This chapter considers the defence acquisition change agenda in the United Kingdom from 1997 onwards. The work considers the organisations, practices and values of smart acquisition and discusses those forces that championed its implementation. Taking a critical stance, it positions the change discourse as a broader case study of the wider western narrative of defence. The chapter considers smart acquisition as a vehcle of this change which, ultimately, presents as a circular and ineffective activity.
TopSmart Acquision: The Post-1997 Reform
Of course, the policies and processes governing the procurement of military equipment have to address a number of imponderables and unknowns such as future political and military alliances, the pace, effectiveness and impact of emerging technologies, the nature of future threats, and political will. In addition to all of this, the military procurement process must successfully project manage, design, construct and deliver programme lines that are acknowledged to be amongst the most complex in the world in an environment that is far from conducive to the deployment of oft-perceived best practice acquisition competencies and processes.
Perhaps driven by the complexities of military procurement, as early as 1958 it was found that the actual costs of equipment programmes for UK defence were almost three times the forecast projected values of these programmes at their inception (HCDC, 1998). Indeed, as early as 1961, the British government attempted to improve a failing defence procurement process by requiring every major programme to state the capability required of the equipment being purchased, the main technical risks to delivery, and the key performance parameters (Office for the Minister of Science, 1961). The Gibb-Zuckerman reforms, as the changes arising from the 1961 report came to be known, were reviewed in 1968 revealing the following insights. Costs and delays had continued to rise during the 1960s, and the defence procurement process was far from under control. Indeed, complex systems that had consumed vast resources, such as the Seabug missile, were pronounced obsolete in the mid-1960s, the programme scrapped and the investment lost (Page, 2006).

--

> _How to complete this task_
From the chapter extract on UK defence acquisition, list the four imponderables and unknowns that it names as ones military procurement policies and processes have to address.

> _Given information_
--

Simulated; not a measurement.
{"formula": "K3Cu2Br2Cl5", "space_group": "I4/mmm", "property": "electric field gradients and quadrupole couplings", "method": {"name": "r²SCAN+U+rVV10 (U = 3 eV on Cu)", "program": "dft", "known_error": "In our tests on 74 crystals, none a known magnet or with a U, 83 quadrupole couplings lay typically 10% from the measured ones, but small ones can be far off, and in four salts with nearly degenerate d orbitals Fe's Mössbauer splittings were mostly 1.6 to 3 times too large."}, "notes": ["The gradients are for atoms at rest. Vzz is the tensor's principal value of largest size. A coupling is the size of eQVzz/h, for the isotope's tabulated quadrupole moment Q (Stone, IAEA, INDC(NDS)-0833, 2021). A site's number counts its element's sites in the structure's order.", "The gradients are those of the magnetic state, whose order, uneven filling of the orbitals or slight distortion can give a site a gradient or an asymmetry that the structure's symmetry forbids. Where it makes a site's atoms differ, the largest is given. An NQR line leaves out the hyperfine field of that order, which would split it.", "The remaining notes are on the crystal's structure and ground state.", "r²SCAN+U+rVV10 can choose the wrong magnetic order, or give one to a crystal that really has none."], "caution": "Some of these results are doubtful; see the notes after them.", "values": {"sites": {"K1": {"Vzz_1e21_V_per_m2": 0.04}, "K2": {"Vzz_1e21_V_per_m2": -0.02}, "Cu": {"Vzz_1e21_V_per_m2": 6.75, "asymmetry": 0.0, "Vzz_axis": "along c (along its bonds to Br and Cl)", "isotope": "63Cu", "quadrupole_coupling_size_MHz": 35.9, "highest_NQR_line_MHz": 18.0}, "Br": {"Vzz_1e21_V_per_m2": 26.9, "asymmetry": 0.0, "isotope": "79Br", "quadrupole_coupling_size_MHz": 201, "highest_NQR_line_MHz": 100}, "Cl1": {"Vzz_1e21_V_per_m2": 23.4, "asymmetry": 0.0, "isotope": "35Cl", "quadrupole_coupling_size_MHz": 46.3, "highest_NQR_line_MHz": 23.2}, "Cl2": {"Vzz_1e21_V_per_m2": 17.8, "asymmetry": 0.07, "isotope": "35Cl", "quadrupole_coupling_size_MHz": 35.1, "highest_NQR_line_MHz": 17.6}}}, "structure": {"cell": {"a": 4.86, "c": 25.029}, "sites": [["K", "2a", 0, 0, 0], ["K", "4e", 0, 0, 0.1744], ["Cu", "4e", 0, 0, 0.4053], ["Br", "4e", 0, 0, 0.3058], ["Cl", "2b", 0, 0, 0.5], ["Cl", "8g", 0, 0.5, 0.0915]], "relaxed_in": "r²SCAN+U+rVV10 (U = 3 eV on Cu)", "starting_structure": "a calculated one from the Alexandria database"}, "ground_state": {"method": "r²SCAN+U+rVV10", "program": "dft", "energy_above_hull_meV_per_atom": 30, "magnetic_order": "antiferromagnetic"}, "notes_on_the_results": {"notes": ["At Cu, a coarser mesh of k-points changes the gradient by 14%.", "By Löwdin's projections, Cu's d orbitals hold 9.54 electrons, and dxy + dx²−y² − (dxz + dyz)/2 − dz² is +0.20, with z along the axis of Vzz. These counts move charge from anions to cations, so they compare only between sites with like neighbours, and to about 0.03 electron. A positive imbalance makes Vzz more positive, but uneven p orbitals, which aren't counted, often outweigh it.", "At K1, K2, Br, Cl1 and Cl2, a coarser mesh of k-points may change the gradient by up to a quarter, or by 0.04 × 10²¹ V/m² where it is small.", "At K1 the asymmetry comes out as 0.00, and 39K's coupling and highest NQR line as 0.051 and 0.026 MHz. Only Vzz is given as a value, and it shows only that the gradient is near zero, since in a metal so small a one may be mostly the k-mesh's noise.", "At K2 the asymmetry comes out as 0.00, and 39K's coupling and highest NQR line as 0.034 and 0.017 MHz. Only Vzz is given as a value, and it shows only that the gradient is near zero, since in a metal so small a one may be mostly the k-mesh's noise.", "The remaining notes are on the crystal's structure and ground state.", "The electrons with a U may settle in several states, and this is the lowest that a search found in this cell.", "The crystal comes out as a metal with its U, which suits insulators: a U favours moments, and an order of charges or orbitals that would open a gap can be missed."]}, "run_times": {"this_property": ["r²SCAN+U+rVV10 single point with electric field gradients, 2 runs (12 atoms, spin-polarised): 61 s (675 k-points) and 71 s (288 k-points) on 16 vCPUs (Intel Xeon).", "r²SCAN+U+rVV10 single point (12 atoms, 288 k-points, spin-polarised): 96 s on 16 vCPUs (Intel Xeon).", "Together these used 61 vCPU-minutes."]}}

--

> _Answer space_
- Future political and military alliances
- The pace, effectiveness and impact of emerging technologies
- The nature of future threats
- Political will